→ ASSIGNED TASK
From the court memorandum on In re Corbett, list every labeled case detail that appears between the title and the line naming the attorneys, giving each label with its value.

→ PAGE EXCERPT
In re Corbett

Decision Date03 May 2016
Docket NumberCase No. 11–13667–JNF
Citation550 B.R. 170
PartiesIn re Daniel P. Corbett, Debtor
CourtU.S. Bankruptcy Court — District of Massachusetts

Jordan L. Shapiro, Shapiro & Hender, Malden, MA, Tal Unrad, Burns & Levinson LLP, Boston, MA, for Debtor.

MEMORANDUM

Joan N. Feeney

, United States Bankruptcy Judge
I. INTRODUCTION

On January 5, 2016, Cathleen E. Kavanagh, Trustee of the April Realty Trust (“Kavanagh”), filed a Request for Payment of Administrative Expense. Through the Request for Payment, Kavanagh seeks payment of “an administrative expense priority claim pursuant to 11 U.S.C. § 503(b)

and § 507(a)(1)(C) and (a)(2) in an amount to be determined by the Court.” Specifically, Kavanagh seeks an administrative expense in this case for attorneys' fees incurred in both opposing the Motion to Modify Sale Order filed by Goodwill Enterprises, Inc. d/b/a Auto Mall Collections (“Goodwill”) and defending an action commenced by Goodwill in the Land Court, Department of the Massachusetts Trial Court, because those fees were incurred as a result of the Trustee's breach of warranty to her as a purchaser of estate assets. The Chapter 7 Trustee filed an Opposition to Kavanagh's Request for Payment because “the sale of the beneficial interest was in fact free and clear of liens,”1 and because “in any event the claim asserted by the Buyer [Kavanagh] is not a claim for actual, necessary costs or expenses in preserving the estate.”

→ SUPPLIED MATERIAL
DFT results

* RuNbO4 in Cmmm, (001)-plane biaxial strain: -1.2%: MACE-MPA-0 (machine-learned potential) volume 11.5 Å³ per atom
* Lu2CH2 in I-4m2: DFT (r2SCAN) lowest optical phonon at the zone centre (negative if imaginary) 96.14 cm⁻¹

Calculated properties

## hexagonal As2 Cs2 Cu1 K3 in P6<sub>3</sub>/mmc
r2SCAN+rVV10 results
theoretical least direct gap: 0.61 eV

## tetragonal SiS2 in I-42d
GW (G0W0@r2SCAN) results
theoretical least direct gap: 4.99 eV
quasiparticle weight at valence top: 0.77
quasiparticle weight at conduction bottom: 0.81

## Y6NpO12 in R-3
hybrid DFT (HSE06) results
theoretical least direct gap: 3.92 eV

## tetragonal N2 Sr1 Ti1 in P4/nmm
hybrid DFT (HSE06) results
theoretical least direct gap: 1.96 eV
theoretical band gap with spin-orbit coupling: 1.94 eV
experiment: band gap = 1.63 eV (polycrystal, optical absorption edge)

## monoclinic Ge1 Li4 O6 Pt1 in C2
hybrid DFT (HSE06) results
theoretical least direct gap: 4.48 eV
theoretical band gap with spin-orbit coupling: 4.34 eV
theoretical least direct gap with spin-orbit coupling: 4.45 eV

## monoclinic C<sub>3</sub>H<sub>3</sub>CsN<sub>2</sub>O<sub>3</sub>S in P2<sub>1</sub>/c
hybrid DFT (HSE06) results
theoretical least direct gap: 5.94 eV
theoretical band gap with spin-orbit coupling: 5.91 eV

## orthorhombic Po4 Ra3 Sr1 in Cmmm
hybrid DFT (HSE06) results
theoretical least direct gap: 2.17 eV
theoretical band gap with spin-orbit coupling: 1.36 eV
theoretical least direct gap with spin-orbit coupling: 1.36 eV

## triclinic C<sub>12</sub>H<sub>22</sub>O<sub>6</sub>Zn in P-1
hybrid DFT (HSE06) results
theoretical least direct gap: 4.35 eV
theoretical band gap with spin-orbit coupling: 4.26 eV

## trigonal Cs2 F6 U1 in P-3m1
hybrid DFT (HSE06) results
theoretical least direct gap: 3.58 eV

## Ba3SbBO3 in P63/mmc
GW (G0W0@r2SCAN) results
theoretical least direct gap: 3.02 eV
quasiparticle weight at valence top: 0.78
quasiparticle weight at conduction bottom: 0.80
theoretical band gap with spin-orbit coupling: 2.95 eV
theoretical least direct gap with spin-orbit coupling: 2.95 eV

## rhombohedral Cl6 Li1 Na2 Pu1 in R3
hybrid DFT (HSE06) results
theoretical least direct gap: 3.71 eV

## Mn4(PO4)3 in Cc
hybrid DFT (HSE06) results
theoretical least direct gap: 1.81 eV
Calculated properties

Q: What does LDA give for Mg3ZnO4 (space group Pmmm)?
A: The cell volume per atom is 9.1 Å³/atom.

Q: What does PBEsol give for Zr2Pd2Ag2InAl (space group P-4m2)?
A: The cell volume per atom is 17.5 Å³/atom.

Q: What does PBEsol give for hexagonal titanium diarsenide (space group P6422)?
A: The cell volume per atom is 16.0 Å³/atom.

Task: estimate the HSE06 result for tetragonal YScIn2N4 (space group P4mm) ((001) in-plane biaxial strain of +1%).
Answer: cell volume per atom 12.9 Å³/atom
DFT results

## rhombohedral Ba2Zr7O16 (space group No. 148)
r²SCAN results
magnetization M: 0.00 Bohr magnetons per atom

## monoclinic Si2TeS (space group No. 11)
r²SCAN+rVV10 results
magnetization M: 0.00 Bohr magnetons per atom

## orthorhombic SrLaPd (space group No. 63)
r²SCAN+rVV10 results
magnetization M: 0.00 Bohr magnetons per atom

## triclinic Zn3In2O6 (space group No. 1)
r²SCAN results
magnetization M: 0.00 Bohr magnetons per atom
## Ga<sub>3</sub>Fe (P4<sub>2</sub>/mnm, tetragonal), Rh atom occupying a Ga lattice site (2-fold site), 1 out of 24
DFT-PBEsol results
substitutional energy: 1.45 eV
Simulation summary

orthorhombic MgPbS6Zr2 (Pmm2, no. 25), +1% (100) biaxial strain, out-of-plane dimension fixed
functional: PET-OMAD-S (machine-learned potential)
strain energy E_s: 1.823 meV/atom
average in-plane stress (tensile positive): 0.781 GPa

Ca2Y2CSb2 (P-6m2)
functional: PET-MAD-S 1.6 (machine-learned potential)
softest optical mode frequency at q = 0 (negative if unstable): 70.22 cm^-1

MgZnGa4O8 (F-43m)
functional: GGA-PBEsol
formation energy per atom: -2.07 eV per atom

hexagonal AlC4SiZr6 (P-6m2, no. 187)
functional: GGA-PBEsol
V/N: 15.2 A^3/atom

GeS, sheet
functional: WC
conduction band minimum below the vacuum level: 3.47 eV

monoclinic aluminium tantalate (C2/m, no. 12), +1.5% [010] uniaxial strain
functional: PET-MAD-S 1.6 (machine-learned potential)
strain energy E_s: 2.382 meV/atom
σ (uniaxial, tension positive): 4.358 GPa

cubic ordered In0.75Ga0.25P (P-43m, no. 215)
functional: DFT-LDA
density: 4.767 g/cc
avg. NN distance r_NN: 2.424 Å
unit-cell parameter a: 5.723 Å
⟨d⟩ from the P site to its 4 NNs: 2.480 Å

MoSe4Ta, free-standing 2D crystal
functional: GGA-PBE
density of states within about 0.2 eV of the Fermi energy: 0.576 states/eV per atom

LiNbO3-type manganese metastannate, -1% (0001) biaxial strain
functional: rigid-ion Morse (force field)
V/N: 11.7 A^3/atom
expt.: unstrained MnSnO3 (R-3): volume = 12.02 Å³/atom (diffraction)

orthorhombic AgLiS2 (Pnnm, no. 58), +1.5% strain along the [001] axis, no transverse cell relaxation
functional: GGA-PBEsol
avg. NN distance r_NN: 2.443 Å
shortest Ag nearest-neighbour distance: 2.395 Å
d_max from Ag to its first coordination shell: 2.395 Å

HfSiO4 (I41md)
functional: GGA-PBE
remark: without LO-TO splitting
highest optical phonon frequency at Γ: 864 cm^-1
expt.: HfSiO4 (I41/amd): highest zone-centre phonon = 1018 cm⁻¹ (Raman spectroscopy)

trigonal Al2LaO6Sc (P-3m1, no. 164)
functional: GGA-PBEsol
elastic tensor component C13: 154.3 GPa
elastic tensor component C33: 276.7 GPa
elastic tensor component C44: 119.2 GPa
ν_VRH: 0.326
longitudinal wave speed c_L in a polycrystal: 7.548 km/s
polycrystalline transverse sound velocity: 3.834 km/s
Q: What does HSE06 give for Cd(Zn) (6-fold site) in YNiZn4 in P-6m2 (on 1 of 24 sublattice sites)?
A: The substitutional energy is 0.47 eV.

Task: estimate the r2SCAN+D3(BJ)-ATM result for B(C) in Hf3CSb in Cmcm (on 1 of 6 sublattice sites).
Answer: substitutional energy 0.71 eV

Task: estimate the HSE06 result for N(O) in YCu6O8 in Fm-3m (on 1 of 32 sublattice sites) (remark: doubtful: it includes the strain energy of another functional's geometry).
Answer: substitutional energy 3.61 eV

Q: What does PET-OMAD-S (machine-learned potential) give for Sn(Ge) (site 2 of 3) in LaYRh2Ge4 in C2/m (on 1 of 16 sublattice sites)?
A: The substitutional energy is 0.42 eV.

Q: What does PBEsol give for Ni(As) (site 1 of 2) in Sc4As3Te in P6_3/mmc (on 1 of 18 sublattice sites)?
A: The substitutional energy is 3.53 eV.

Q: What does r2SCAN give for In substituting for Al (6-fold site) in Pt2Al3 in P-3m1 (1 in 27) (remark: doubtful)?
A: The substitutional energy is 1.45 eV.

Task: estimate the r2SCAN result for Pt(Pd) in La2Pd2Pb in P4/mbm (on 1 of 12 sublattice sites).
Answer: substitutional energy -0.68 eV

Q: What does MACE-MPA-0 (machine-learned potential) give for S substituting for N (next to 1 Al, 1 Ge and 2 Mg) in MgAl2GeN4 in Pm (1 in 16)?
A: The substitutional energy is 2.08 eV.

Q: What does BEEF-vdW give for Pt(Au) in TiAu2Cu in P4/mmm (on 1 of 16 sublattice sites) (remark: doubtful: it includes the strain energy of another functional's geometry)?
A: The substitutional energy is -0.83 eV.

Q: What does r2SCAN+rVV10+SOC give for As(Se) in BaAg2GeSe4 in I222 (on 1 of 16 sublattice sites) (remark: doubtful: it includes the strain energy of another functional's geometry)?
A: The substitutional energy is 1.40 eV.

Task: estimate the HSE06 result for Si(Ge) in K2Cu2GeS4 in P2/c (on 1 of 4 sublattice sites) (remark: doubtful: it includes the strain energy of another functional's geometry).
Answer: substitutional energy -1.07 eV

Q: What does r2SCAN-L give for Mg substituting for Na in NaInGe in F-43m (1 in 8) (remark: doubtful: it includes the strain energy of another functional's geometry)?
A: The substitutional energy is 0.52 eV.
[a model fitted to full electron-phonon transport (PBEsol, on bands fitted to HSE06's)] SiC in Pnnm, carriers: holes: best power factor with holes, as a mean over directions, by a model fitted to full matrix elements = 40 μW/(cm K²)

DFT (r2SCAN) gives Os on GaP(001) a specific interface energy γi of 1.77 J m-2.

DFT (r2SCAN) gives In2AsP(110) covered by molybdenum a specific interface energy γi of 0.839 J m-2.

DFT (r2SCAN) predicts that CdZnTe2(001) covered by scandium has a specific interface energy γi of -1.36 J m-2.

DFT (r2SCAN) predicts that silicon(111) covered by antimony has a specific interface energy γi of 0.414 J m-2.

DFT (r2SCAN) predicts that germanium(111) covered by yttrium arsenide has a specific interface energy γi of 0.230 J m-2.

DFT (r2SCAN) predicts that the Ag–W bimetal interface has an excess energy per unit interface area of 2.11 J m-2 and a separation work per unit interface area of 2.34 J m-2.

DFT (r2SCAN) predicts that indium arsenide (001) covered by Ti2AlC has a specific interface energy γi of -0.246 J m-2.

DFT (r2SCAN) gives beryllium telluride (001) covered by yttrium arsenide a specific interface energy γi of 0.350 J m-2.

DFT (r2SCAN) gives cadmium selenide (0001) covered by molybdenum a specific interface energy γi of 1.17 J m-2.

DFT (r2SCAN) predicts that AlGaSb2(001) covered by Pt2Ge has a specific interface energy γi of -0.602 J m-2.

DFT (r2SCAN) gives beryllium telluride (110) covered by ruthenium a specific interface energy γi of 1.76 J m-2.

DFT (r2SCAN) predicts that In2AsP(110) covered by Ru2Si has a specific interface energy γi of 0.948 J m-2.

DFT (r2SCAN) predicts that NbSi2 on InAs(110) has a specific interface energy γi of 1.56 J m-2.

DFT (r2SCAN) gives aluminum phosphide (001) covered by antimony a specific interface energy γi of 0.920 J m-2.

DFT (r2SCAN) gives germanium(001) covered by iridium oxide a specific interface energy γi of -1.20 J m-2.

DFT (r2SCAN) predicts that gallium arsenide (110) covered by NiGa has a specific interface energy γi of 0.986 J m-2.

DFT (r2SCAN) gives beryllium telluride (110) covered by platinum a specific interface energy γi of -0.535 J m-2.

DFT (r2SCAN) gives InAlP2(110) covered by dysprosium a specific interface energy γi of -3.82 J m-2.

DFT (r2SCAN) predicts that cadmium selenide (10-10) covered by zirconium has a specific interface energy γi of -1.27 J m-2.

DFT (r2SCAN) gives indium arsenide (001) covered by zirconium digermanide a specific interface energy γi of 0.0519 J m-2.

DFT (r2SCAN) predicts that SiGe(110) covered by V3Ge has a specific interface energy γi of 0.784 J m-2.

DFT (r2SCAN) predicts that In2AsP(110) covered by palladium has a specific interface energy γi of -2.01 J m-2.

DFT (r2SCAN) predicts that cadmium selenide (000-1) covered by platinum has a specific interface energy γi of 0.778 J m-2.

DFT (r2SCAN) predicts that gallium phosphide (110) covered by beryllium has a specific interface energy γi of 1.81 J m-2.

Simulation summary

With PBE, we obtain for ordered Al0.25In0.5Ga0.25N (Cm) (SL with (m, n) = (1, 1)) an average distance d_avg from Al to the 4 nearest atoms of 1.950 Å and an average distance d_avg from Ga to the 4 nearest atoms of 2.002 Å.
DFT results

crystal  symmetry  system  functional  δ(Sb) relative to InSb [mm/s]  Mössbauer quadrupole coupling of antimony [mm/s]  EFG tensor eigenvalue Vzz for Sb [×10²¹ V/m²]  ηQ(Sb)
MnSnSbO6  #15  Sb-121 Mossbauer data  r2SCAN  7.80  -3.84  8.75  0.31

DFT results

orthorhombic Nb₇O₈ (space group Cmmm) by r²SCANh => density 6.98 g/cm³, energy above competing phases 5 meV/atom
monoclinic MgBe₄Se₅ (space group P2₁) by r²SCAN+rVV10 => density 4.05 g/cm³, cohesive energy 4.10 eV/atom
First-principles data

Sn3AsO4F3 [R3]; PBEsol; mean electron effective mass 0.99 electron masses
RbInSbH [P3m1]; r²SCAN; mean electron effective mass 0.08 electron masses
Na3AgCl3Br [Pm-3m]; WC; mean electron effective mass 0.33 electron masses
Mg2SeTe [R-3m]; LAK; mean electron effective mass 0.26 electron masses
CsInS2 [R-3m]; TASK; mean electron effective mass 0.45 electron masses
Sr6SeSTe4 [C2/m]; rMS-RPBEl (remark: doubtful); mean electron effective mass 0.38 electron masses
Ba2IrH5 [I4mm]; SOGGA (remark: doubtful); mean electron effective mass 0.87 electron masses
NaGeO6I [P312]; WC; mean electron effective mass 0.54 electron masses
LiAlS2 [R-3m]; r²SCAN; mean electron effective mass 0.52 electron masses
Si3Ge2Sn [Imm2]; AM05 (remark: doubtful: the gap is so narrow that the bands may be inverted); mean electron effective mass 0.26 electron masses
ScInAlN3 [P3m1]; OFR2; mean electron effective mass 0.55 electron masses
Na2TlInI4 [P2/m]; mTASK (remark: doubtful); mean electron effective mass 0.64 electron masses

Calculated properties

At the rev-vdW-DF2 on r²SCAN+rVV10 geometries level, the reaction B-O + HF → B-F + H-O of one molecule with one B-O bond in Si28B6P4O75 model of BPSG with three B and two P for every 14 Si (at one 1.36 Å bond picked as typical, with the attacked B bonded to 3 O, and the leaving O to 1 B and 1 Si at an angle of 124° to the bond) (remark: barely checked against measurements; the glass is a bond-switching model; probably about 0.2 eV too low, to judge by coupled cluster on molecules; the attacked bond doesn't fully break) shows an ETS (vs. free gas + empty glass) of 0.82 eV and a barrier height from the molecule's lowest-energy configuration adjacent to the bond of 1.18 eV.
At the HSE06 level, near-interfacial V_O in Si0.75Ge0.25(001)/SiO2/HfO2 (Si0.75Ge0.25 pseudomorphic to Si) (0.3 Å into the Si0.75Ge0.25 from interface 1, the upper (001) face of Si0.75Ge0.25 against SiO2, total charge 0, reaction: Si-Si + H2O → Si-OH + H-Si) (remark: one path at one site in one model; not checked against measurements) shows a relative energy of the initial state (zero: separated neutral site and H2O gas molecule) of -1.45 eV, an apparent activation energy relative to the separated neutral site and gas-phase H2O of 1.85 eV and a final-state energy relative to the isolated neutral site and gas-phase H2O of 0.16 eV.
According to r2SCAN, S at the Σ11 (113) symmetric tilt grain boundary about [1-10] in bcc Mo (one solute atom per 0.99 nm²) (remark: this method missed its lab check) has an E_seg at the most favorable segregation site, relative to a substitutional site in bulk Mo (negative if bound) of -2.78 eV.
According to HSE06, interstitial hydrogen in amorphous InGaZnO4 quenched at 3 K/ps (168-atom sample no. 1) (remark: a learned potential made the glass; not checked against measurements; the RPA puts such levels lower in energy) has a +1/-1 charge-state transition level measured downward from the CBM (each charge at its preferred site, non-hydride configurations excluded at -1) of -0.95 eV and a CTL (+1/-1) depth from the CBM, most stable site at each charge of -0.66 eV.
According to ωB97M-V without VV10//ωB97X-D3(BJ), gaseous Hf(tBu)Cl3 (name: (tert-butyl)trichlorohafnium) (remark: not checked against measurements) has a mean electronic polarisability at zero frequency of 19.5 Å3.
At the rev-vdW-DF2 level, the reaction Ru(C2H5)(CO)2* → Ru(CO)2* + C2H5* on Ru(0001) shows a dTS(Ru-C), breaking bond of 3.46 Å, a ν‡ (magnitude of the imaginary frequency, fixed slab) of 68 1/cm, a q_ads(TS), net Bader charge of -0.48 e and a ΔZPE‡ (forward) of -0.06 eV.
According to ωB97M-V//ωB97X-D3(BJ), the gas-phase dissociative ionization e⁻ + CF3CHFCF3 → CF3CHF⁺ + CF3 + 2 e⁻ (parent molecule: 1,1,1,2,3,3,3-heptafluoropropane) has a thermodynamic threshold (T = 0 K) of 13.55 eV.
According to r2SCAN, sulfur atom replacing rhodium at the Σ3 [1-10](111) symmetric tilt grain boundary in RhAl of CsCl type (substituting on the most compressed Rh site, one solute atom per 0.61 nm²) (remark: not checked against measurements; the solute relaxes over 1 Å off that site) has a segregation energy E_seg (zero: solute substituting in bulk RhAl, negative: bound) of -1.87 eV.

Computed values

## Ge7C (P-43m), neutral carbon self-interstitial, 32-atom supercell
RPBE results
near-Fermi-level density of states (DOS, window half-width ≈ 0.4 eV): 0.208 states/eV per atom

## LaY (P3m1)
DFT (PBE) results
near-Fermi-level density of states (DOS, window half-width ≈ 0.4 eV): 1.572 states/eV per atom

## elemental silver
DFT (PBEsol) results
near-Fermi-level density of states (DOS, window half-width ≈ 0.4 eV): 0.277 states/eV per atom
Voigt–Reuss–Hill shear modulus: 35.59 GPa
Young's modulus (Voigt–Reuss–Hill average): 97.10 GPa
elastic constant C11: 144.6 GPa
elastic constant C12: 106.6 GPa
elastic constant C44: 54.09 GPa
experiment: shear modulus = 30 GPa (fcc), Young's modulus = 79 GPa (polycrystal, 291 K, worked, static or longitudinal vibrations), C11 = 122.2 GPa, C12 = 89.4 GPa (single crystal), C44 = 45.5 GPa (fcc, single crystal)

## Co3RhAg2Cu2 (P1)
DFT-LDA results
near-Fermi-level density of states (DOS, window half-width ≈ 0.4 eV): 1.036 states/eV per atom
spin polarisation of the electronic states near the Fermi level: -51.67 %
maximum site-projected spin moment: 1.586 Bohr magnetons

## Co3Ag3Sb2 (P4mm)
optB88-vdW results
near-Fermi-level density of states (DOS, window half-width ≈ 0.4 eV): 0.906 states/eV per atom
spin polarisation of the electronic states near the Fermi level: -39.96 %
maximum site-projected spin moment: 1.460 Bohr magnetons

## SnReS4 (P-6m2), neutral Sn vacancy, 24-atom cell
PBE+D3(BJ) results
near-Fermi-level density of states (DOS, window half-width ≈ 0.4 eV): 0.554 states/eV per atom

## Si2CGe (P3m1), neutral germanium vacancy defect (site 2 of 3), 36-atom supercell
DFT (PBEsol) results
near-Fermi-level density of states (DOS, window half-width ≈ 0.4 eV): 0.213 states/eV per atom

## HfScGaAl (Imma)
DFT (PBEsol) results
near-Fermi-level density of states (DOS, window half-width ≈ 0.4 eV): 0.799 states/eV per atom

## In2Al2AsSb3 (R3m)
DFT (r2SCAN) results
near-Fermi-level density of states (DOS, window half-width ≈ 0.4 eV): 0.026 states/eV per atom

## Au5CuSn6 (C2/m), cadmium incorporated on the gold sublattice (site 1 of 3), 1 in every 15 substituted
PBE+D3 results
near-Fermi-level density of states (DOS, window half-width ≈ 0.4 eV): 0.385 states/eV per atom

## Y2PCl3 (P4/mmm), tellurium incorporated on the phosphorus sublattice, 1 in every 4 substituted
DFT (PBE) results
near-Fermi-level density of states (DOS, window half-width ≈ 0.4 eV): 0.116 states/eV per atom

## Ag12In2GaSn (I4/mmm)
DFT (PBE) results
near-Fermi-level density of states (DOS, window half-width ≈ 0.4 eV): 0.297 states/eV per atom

→ SOLVED EXERCISE
- Decision Date: 03 May 2016
- Docket Number: Case No. 11–13667–JNF
- Citation: 550 B.R. 170
- Parties: In re Daniel P. Corbett, Debtor
- Court: U.S. Bankruptcy Court — District of Massachusetts